Selected extract

W3C_LOG_PARSE - Amazon Kinesis Data Analytics SQL Reference

W3C_LOG_PARSE

W3C_LOG_PARSE( <character-expression>, <format-string> ) <format-string> := '<predefined-format> | <custom-format>' <predefined format> :=         COMMON       | COMMON WITH VHOST       | NCSA EXTENDED       | REFERER       | AGENT       | IIS <custom-format> := [an Apache log format specifier]

W3C Predefined Formats

Specifying the following W3C-predefined-format names summarizes using the format specifiers indicated, as shown in the following statement:

select stream W3C_LOG_PARSE(message, 'COMMON') r  from w3ccommon t;
Format Name W3C Name Format Specifiers

COMMON

Common Log Format (CLF)

%h %l %u %t "%r" %>s %b

COMMON WITH VHOST

Common Log Format with Virtual Host

%v %h %l %u %t "%r" %>s %b

NCSA EXTENDED

NCSA extended/combined log format

%h %l %u %t "%r" %>s %b "%[Referer]i" "%[User-agent]i"

REFERER

Referer log format

%[Referer]i ---> %U

AGENT

Agent (Browser) log format

%[User-agent]i

W3C Format Specifiers

The format specifiers are listed below. W3C_LOG_PARSE automatically detects these specifiers and output records with one column for each specifier. The column's type is automatically chosen based on the possible outputs of the specifier. For example, %b represents the number of bytes sent in processing an HTTP request, so the column type is numeric. For %B, however, zero bytes is represented by a dash - forcing the column type to be text. Note A explains what the "..." and "<" or ">" markings shown in the specifier table mean.

The following table lists W3C format specifiers alphabetically by command.

Format Specifier Explanation

%

The percent sign (Apache 2.0.44 and later)

What the task requires
Using the reference page on W3C_LOG_PARSE, decide whether each statement below agrees with it. Reply yes or no for each and quote the deciding words exactly.
1. The type of each column has to be set by hand.
2. The table of W3C format specifiers is arranged alphabetically by command.
3. W3C_LOG_PARSE outputs records in which all specifiers share a single column.

Record extracts
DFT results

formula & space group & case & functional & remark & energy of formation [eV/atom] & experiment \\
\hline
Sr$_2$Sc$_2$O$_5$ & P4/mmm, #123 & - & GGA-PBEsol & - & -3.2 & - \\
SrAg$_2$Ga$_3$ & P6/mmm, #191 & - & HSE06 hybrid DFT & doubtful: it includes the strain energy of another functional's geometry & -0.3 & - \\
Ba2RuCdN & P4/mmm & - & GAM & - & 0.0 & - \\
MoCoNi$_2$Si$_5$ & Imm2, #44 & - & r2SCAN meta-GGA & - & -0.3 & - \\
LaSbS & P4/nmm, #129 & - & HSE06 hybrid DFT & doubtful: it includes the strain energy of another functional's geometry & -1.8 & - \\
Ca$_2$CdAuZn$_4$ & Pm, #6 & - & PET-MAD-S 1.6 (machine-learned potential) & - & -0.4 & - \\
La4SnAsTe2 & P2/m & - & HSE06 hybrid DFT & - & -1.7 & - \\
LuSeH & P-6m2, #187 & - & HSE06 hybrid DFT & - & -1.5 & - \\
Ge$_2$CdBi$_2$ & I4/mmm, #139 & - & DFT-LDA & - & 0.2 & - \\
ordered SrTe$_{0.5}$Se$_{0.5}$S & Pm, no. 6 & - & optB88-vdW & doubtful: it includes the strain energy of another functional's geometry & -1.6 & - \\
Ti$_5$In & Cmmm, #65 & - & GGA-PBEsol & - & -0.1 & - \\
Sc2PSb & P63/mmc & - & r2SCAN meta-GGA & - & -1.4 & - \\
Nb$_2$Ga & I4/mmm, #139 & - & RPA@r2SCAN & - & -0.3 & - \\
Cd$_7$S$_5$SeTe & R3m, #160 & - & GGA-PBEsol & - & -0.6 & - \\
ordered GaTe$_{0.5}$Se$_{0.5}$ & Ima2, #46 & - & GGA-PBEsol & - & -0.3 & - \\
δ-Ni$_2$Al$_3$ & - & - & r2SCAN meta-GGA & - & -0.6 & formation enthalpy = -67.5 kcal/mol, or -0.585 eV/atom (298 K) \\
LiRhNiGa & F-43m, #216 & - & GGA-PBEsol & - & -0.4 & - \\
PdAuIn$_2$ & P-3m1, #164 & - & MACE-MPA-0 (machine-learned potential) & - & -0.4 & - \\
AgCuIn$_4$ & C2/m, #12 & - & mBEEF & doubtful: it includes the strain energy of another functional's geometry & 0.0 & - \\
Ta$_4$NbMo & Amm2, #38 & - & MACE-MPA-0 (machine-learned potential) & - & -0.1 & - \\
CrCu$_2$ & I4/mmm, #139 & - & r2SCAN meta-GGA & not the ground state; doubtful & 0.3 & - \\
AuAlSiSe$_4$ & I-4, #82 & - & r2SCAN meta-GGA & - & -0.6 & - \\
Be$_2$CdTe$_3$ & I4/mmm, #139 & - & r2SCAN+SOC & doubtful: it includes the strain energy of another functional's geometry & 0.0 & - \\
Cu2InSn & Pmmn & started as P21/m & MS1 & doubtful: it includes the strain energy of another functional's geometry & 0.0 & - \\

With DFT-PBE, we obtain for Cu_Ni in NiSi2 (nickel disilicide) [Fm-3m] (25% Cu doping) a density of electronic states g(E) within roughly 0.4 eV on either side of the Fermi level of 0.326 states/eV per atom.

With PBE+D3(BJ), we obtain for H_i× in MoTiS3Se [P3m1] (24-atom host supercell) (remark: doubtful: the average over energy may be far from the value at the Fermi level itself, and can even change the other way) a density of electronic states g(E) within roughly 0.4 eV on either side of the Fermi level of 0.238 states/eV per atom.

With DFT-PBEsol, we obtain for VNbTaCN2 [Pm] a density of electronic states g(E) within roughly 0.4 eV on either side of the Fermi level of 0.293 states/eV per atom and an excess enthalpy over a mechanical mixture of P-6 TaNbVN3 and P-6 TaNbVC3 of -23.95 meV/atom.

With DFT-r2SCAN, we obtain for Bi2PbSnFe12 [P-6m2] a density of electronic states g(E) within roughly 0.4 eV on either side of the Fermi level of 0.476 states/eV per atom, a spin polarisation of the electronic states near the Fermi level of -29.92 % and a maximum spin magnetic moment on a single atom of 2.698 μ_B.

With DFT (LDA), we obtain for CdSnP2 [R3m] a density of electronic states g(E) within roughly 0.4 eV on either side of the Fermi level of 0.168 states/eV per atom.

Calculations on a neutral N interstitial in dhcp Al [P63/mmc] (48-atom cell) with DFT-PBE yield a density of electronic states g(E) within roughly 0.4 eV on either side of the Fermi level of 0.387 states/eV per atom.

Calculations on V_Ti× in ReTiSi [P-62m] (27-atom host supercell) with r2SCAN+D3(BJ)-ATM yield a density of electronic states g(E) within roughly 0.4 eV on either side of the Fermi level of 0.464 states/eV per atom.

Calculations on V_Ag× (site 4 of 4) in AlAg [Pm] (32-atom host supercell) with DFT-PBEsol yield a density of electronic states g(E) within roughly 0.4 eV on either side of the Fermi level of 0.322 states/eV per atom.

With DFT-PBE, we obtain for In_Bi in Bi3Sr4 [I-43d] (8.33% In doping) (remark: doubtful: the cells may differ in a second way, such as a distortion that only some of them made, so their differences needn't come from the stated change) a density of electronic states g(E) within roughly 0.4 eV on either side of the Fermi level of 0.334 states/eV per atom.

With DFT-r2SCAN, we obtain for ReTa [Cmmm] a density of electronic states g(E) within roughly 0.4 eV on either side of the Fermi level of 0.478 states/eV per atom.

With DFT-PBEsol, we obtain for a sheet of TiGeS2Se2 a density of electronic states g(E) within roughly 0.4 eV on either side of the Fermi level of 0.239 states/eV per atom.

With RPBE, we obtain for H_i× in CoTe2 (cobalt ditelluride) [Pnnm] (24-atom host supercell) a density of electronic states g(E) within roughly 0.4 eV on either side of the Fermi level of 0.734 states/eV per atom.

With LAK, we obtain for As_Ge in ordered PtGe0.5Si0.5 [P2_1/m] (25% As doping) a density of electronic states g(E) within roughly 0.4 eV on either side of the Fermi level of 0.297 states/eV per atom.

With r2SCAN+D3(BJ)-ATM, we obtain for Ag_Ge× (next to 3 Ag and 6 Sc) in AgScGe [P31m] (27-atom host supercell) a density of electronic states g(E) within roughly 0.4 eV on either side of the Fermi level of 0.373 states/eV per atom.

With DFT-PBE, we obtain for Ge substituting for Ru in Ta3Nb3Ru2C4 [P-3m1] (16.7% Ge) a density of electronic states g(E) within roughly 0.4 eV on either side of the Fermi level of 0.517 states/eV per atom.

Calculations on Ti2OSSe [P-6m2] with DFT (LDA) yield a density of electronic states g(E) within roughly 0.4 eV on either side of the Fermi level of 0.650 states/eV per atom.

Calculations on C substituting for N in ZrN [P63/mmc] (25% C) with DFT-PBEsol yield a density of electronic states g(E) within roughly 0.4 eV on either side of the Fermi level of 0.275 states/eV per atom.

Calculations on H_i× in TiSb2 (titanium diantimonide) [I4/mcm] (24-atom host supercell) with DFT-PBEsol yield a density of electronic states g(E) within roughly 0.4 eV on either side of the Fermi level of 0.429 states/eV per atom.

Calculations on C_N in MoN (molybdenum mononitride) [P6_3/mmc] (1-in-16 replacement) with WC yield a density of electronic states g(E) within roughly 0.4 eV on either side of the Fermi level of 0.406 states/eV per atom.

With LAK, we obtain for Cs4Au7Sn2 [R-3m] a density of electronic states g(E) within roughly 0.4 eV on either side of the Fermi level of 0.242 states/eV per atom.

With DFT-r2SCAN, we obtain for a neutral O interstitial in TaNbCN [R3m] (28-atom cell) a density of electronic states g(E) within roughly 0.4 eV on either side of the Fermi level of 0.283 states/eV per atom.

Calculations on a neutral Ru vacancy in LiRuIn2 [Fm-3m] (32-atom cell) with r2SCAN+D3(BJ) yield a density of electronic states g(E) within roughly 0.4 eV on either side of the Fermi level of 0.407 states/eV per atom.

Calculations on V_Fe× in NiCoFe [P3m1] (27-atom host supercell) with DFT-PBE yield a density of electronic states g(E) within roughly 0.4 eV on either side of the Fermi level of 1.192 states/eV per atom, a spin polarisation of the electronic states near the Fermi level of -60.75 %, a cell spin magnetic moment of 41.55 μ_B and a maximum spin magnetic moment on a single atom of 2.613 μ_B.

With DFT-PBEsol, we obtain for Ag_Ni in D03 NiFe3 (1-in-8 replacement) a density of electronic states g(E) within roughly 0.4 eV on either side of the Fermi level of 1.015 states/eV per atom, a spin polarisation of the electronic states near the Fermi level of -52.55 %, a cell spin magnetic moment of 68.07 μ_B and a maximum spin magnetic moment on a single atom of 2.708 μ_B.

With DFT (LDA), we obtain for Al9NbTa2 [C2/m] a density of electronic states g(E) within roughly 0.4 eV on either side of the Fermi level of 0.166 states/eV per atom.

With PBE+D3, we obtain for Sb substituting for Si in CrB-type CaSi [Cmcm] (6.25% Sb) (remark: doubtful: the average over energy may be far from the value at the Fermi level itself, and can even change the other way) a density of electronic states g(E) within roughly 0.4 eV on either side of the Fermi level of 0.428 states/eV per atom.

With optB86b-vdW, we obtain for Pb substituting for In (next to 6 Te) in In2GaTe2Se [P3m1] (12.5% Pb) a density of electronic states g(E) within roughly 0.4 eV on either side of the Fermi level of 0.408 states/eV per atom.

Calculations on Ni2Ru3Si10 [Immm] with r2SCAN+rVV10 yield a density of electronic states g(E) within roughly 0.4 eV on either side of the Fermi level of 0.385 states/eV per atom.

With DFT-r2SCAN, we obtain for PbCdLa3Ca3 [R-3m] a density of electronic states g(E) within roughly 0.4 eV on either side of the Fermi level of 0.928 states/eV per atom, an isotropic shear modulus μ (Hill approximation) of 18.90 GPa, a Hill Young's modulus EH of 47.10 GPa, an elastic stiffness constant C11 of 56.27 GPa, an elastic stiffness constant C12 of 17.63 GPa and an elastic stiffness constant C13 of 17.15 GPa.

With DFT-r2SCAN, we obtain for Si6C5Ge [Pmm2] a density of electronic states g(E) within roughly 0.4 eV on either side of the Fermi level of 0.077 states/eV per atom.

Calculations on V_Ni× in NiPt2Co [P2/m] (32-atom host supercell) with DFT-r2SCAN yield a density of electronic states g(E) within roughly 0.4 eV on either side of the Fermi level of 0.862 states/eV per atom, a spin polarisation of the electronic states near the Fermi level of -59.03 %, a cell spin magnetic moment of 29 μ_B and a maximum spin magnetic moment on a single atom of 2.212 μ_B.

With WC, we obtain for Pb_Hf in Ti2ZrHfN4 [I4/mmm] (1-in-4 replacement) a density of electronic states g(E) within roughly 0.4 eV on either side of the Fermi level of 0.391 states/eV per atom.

Expected answer
1. No: "The column's type is automatically chosen based on the possible outputs of the specifier."
2. Yes: "The following table lists W3C format specifiers alphabetically by command."
3. No: "with one column for each specifier"